Howard Chu hyc@symas.com:
Hm. I use my own man2html http://highlandsun.com/hyc/man2html.c which gives pretty good looking output for us. Really, if you're developing a tool that claims to read troff input, it has to actually do so. I mean, the point of tools such as this is to be able to convert existing documents without modifying them, isn't it?
There's a subtle difference between tools that translate purely at a presentation level and tools that do content analysis.
A purely presentation-level translation such as your man2html is indeed less likely to be thrown by weird troff markup. And much of the time it will produce markup that doesn't look bad, especially on a relatively small collection of pages in a consistent house style.
But there are things such a tool cannot do that become more important when you are translating a very large corpus of man pages with multiple authors - such as an entire Linux distribution's man page tree.
Here is an example: the treatment of file paths in FILES sections. Some man-page authors mark them up as bold text. Some mark them up as italic. And some give them no highlight at all.
A purely presentation-level translator will simply translate any font change from troff to HTML. In the resulting output, filenames will have three different visual signatures.
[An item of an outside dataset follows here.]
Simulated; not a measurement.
{"formula": "NaCd2PuO6", "space_group": "R3", "property": "orbital make-up of the electronic states", "method": {"name": "r²SCAN+U (U = 1 eV on Pu), with Löwdin's projections of the states", "program": "dft", "known_error": "We haven't tested it with a U on an f shell, and without a U another choice of orbitals often changes a share by 10 to 60% of itself, and typically moves a centre by 0.1 eV, or by 0.3 for an early metal's d and 0.7 for a metal's p."}, "notes": ["The DFT code projects the states on free atoms' orbitals, made orthogonal by Löwdin's method, and our own script averages over energy, so counts and shares are approximate.", "A shell's centre is the mean energy of the middle 80% of its filled states, over all its element's atoms, and its marks are the means around their 10% and 90% points. Its count includes its share of the bonds, so a formally empty shell has one too.", "What a shell has below the lowest energy that is counted, as in the 2s bands of N, O and F, is left out, so its count can be short.", "In our tests against measurement (in arXiv:1505.05245 and arXiv:2007.11150), r²SCAN put the d states of Zn and Cd 1.6 to 3.2 eV too high.", "Energies are from the valence-band top, and states are counted down to −12 eV, or −17 for Cd 4d. A shell may have gaps between its marks, so its centre is a mean and needn't be a level. Weight in a distant band can pull a mark far out, and the centre too.", "The U lowers the filled states of the shell that it acts on and raises the empty ones, so these figures depend on its size.", "In reality the 5f states of Pu are much changed by spin–orbit coupling and by correlation, which are left out, so their figures are only a rough guide.", "The shares of the highest filled and the lowest empty state are means over any states that are degenerate with them. Those within 0.3 eV can differ, since a flatter band nearby can outweigh that state.", "The rest of the states lies in shells that aren't named, such as most elements' outer s, or in no orbital, as between the atoms. Most metals' empty p shells aren't projected on, so their neighbours' counts and shares take in part of that weight.", "The d shell of Pu is wide enough to take in part of the neighbours' states, so its weight in the filled states can be too high.", "The remaining notes are on the crystal's structure and ground state.", "With spin–orbit coupling a gap in r²SCAN+U is usually too narrow, so it needn't be nearer the real one than the gap without.", "r²SCAN+U can choose the wrong magnetic order, or give one to a crystal that really has none."], "caution": "The crystal's structure or ground state is in some doubt; see the notes after the results.", "values": {"filled_shells": {"Cd 4d": {"electrons_per_atom": 9.9, "centre_eV": -6.49, "lower_mark_eV": -6.8, "upper_mark_eV": -5.1}, "Pu 6d": {"electrons_per_atom": 1.7, "centre_eV": -3.46, "lower_mark_eV": -5.4, "upper_mark_eV": -2.2}, "Pu 5f": {"electrons_per_atom": 4.7, "centre_eV": -1.85, "lower_mark_eV": -3.2, "upper_mark_eV": -0.8}, "O 2p": {"electrons_per_atom": 4.8, "centre_eV": -1.98, "lower_mark_eV": -4.3, "upper_mark_eV": -0.4}}, "shares_within_0.3_eV_of_the_valence_band_top_percent": {"O 2p": 85, "Cd 4d": 6, "Pu 5f": 5, "the rest": 5}, "shares_within_0.3_eV_of_the_conduction_band_bottom_percent": {"Pu 5f": 77, "O 2p": 18, "the rest": 5}, "shares_of_the_highest_filled_state_percent": {"O 2p": 82, "Pu 5f": 6, "Cd 4d": 5, "the rest": 7}, "shares_of_the_lowest_empty_state_percent": {"Pu 5f": 82, "O 2p": 9, "the rest": 9}, "other_spins_edge_below_the_valence_band_top_eV": 0.05, "other_spins_edge_above_the_conduction_band_bottom_eV": 0.26, "top_and_bottom_have_opposite_spins": true}, "structure": {"cell": {"a": 5.643, "c": 14.971}, "sites": [["Na", "3a", 0, 0, 0], ["Cd", "3a", 0, 0, 0.2112], ["Cd", "3a", 0, 0, 0.7223], ["Pu", "3a", 0, 0, 0.5112], ["O", "9b", 0.012, 0.7269, 0.5937], ["O", "9b", 0.0463, 0.3516, 0.1053]], "relaxed_in": "r²SCAN+U (U = 1 eV on Pu)", "starting_structure": "a calculated one from the Alexandria database"}, "ground_state": {"method": "r²SCAN+U", "program": "dft", "energy_above_hull_meV_per_atom": 86, "magnetic_order": "ferromagnetic", "kind_of_order_is_decided_in_this_method": false}, "notes_on_the_results": {"notes": ["The remaining notes are on the crystal's structure and ground state.", "The ground state's moments on plutonium are the spins alone, without the orbital moments that spin–orbit coupling brings. The real moments on plutonium, and their order, may be quite different, or they may vanish.", "The magnetic order is undecided, since the lowest states are too close to rank with confidence.", "The electrons with a U may settle in several states, and this is the lowest that a search found in this cell."]}, "run_times": {"this_property": ["r²SCAN+U single point with density of states (10 atoms, 6×6×6 k-mesh, 12×12×12 k-mesh for the density of states, spin-polarised): 2.0 min on 16 vCPUs (Intel Xeon)."]}}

Readers will thus have to work a little harder than they should to recognize filenames.
A tool that does content analysis, on the other hand, can recognize presentation-level cliches that mean "this is a filename", such as a line in FILES beginning with .B or .I and containing a /, and map it to a DocBook <filename> pair. The DocBook stylesheet will then ensure that all filenames are visually marked in the *same* way in generated HTML, rather than three different ways.
Now multiply this effect by all the different things that can be recognized by content - things like Unix error codes, program listings, command synopses, C function prototypes, references to other manual pages.
The effect is a higher-quality and more visually uniform translation. The gain in quality increases with the diversity of the author population. For very large collections like an entire Linux distribution's man page tree it is quite significant.
The tradeoff is that, while a presentation-level translator will cheerfully produce a visual garble from ill-formed troff, a tool with a real parser and a content analyzer will have a few more cases in which it just can't cope at all.
Not *many* cases, mind you; in the decade I've been developing mine, perhaps 2-3%. But these are worth fixing anyway, because they're likely to break third-party man-page readers. Nothing but troff itself interprets troff perfectly.